3. The Agent Warrants, when issued and delivered in accordance with the Registration Statement, will constitute valid and binding obligations of the Company, enforceable against the Company in accordance with their terms.

4. The Agent Warrant Shares, when issued and delivered upon exercise of the  Agent Warrants in accordance with the terms thereof, will be validly issued, fully paid and non-assessable.

Our opinions expressed above are limited to the Delaware General Corporation Law.

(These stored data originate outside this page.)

Computed values

Calculations on Ba2Pd2Se3S (Pm) with r2SCAN meta-GGA yield a ρ of 5.604 g/cc, a mean nearest-neighbour distance of 2.632 angstrom, an a-axis lattice constant of 6.507 angstrom, a unit-cell edge length b of 5.764 angstrom, a cell parameter along the c axis of 6.577 angstrom and a β angle of the conventional unit cell of 114.7 degrees.
Calculations on a hafnium dopant on a lanthanum site in LaScGa2 (P4/mmm) (1/8 substitution) with r2SCAN meta-GGA yield a substitution energy E_sub of 1.54 eV.
Calculations on SrZnGa (100) (Imm2) (t_film = 4.6 Å) with r2SCAN meta-GGA yield an electronic DOS in a window of about ±0.2 eV centered on the Fermi energy of 0.658 states/eV per atom.
Calculations on KYTe2 (10-10) (R-3m) (t_film = 12.8 Å) with DFT (PBEsol) yield an E_vac − E_F of 3.97 eV.
With HSE06 hybrid DFT, we obtain for YAgSSe (P21) a calculated bandgap energy of 1.97 eV.
With HSE06 hybrid DFT, we obtain for β-osmium tetraphosphide a median energy of optical transitions of 5.217 eV.
Calculations on Sr2CuO2Br (11-20) (R-3m) (t_film = 6.0 Å) with HSEsol yield a calculated E_g (direct) of 2.792 eV.
With r2SCAN meta-GGA, we obtain for Pt7Ni5 (P2/m) an electronic DOS in a window of about ±0.4 eV centered on the Fermi energy of 1.024 states/eV per atom, a spin polarization near E_F of -48.52 % and a max. atomic spin moment m_s of 1.001 μB.
Calculations on MnCo2Se6 (C2/m) with rVV10 yield an E_form of -0.32 eV per atom.
With HSEsol, we obtain for VP2O7 (P21) (remark: doubtful) a calculated maximum bandgap in the neighbourhood of the Fermi energy of 2.667 eV.
With B1WC, we obtain for a lead dopant on an indium site in In2V2O7 (C2/m) (25% Pb substitution) a calculated gap between the highest occupied and lowest unoccupied levels of 0.000 eV, a net spin magnetisation per cell of 3 μB and a max. atomic spin moment m_s of 0.934 μB.
With PET-OMat-S+D3(BJ) (machine-learned potential), we obtain for SrCuBiSe3 (P21/m) a lowest zone-center optical phonon frequency (negative if imaginary) of 37.22 cm^-1.
With r2SCAN meta-GGA, we obtain for La6PSb5 (010) (C2/m) (t_film = 13.5 Å) a mean nearest-neighbour distance of 3.129 angstrom, a distance between the top and bottom atomic planes of the slab of 11.57 angstrom and a smallest interatomic separation of 2.926 angstrom.
Calculations on a neutral vacancy on the cobalt sublattice (next to 8 Co and 4 Ir) in TiIrCo6 (P4/mmm) (calculated in a cell of 32 atoms) with DFT (PBEsol) yield an electronic DOS in a window of about ±0.4 eV centered on the Fermi energy of 1.467 states/eV per atom, a spin polarization near E_F of 0.60 %, a net spin magnetisation per cell of 3.788 μB and a max. atomic spin moment m_s of 0.674 μB.
Calculations on WPt5Zn4 (101) (P4/mmm) (t_film = 5.5 Å) with DFT (PBEsol) yield a mean nearest-neighbour distance of 2.555 angstrom, a distance between the top and bottom atomic planes of the slab of 6.581 angstrom and a smallest interatomic separation of 2.530 angstrom.
Calculations on a nickel dopant on a manganese site in Hf2Mn3Fe (R-3m) (1/12 substitution) with r2SCAN meta-GGA (remark: doubtful) yield an electronic DOS in a window of about ±0.4 eV centered on the Fermi energy of 0.744 states/eV per atom, a spin polarization near E_F of -4.51 %, a net spin magnetisation per cell of 25.81 μB and a max. atomic spin moment m_s of 2.916 μB.
With r2SCAN meta-GGA, we obtain for Ge substituting for Si in Y2RuFeSi2 (P-4m2) (1 in 8) an electronic DOS in a window of about ±0.4 eV centered on the Fermi energy of 0.702 states/eV per atom.
Calculations on Cd2HgS2Se (100) (Cmc21) (t_film = 6.3 Å) with r2SCAN meta-GGA yield a surface energy per unit area of 0.42 J/m2.
Calculations on RuCo2PtAl4 (P4/mmm) with HSE06 hybrid DFT yield a mean atomic volume of 12.5 Å^3/atom.
Calculations on Al substituting for In (next to 4 P) in In2Ga2P3As (Cm) (1 in 8) with DFT (PBEsol) yield a substitution energy E_sub of -0.74 eV.
Calculations on an aluminum dopant on a cadmium site in Ag2CdSnSe4 (Pm) (1/4 substitution) with r2SCAN+D3(BJ) (remark: doubtful: it includes the strain energy of another functional's geometry) yield a substitution energy E_sub of -1.24 eV.
Calculations on the (001) surface of Ra2GeO4 (I4/mmm) (13.3 Å film) with r2SCAN+D3(BJ) yield a surface energy per unit area of 0.43 J/m2.
Calculations on a neutral vacancy on the lanthanum sublattice in LaIrRhSnP (P4/nmm) (calculated in a cell of 30 atoms) with r2SCAN+SOC yield an electronic DOS in a window of about ±0.4 eV centered on the Fermi energy of 0.467 states/eV per atom.
With r2SCAN meta-GGA, we obtain for Pd12Zn3Bi (P4/mmm) an electronic DOS in a window of about ±0.4 eV centered on the Fermi energy of 0.728 states/eV per atom.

Our opinions set forth above are subject to the following qualifications and exceptions:

  1. Our opinions set forth above are subject to the effect of any applicable bankruptcy, insolvency, reorganization, moratorium or similar law relating to or affecting creditors’ rights generally (including, without limitation, fraudulent conveyance laws).
  2. Our opinions set forth above are subject to the effect of general principles of equity, including, without limitation, concepts of materiality, reasonableness, good faith and fair dealing and the possible unavailability of specific performance or injunctive relief, regardless of whether considered in a proceeding in equity or at law.
  3. Our opinions set forth above are subject to limitations regarding the availability of indemnification and contribution where such indemnification or contribution may be limited by applicable law or the application of principles of public policy.
  4. We express no opinion as to (i) provisions that relate to choice of law, forum selection or submission to jurisdiction (including, without limitation, any express or implied waiver of any objection to venue in any court or of any objection that a court is an inconvenient forum) to the extent that the validity, binding effect or enforceability of any such provision is to be determined by any court other than a state court of the State of Delaware, (ii) waivers by the Company of any statutory or constitutional rights or remedies, (iii) terms which excuse any person or entity from liability for, or require the Company to indemnify such person or entity against, such person’s or entity’s negligence or willful misconduct or (iv) obligations to pay any prepayment premium, default interest rate, early termination fee or other form of liquidated damages, if the payment of such premium, interest rate, fee or damages may be construed as unreasonable in relation to actual damages or disproportionate to actual damages suffered as a result of such prepayment, default or termination.
  5. We draw your attention to the fact that, under certain circumstances, the enforceability of terms to the effect that provisions may not be waived or modified except in writing may be limited.

We hereby consent to the filing of this opinion as an exhibit to the Registration Statement, and to the reference to our firm under the heading "Legal Matters" in the prospectus constituting part of the Registration Statement. In giving this consent, we do not admit that we are within the category of persons whose consent is required under Section 7 of the Securities Act or the rules and regulations of the Commission thereunder.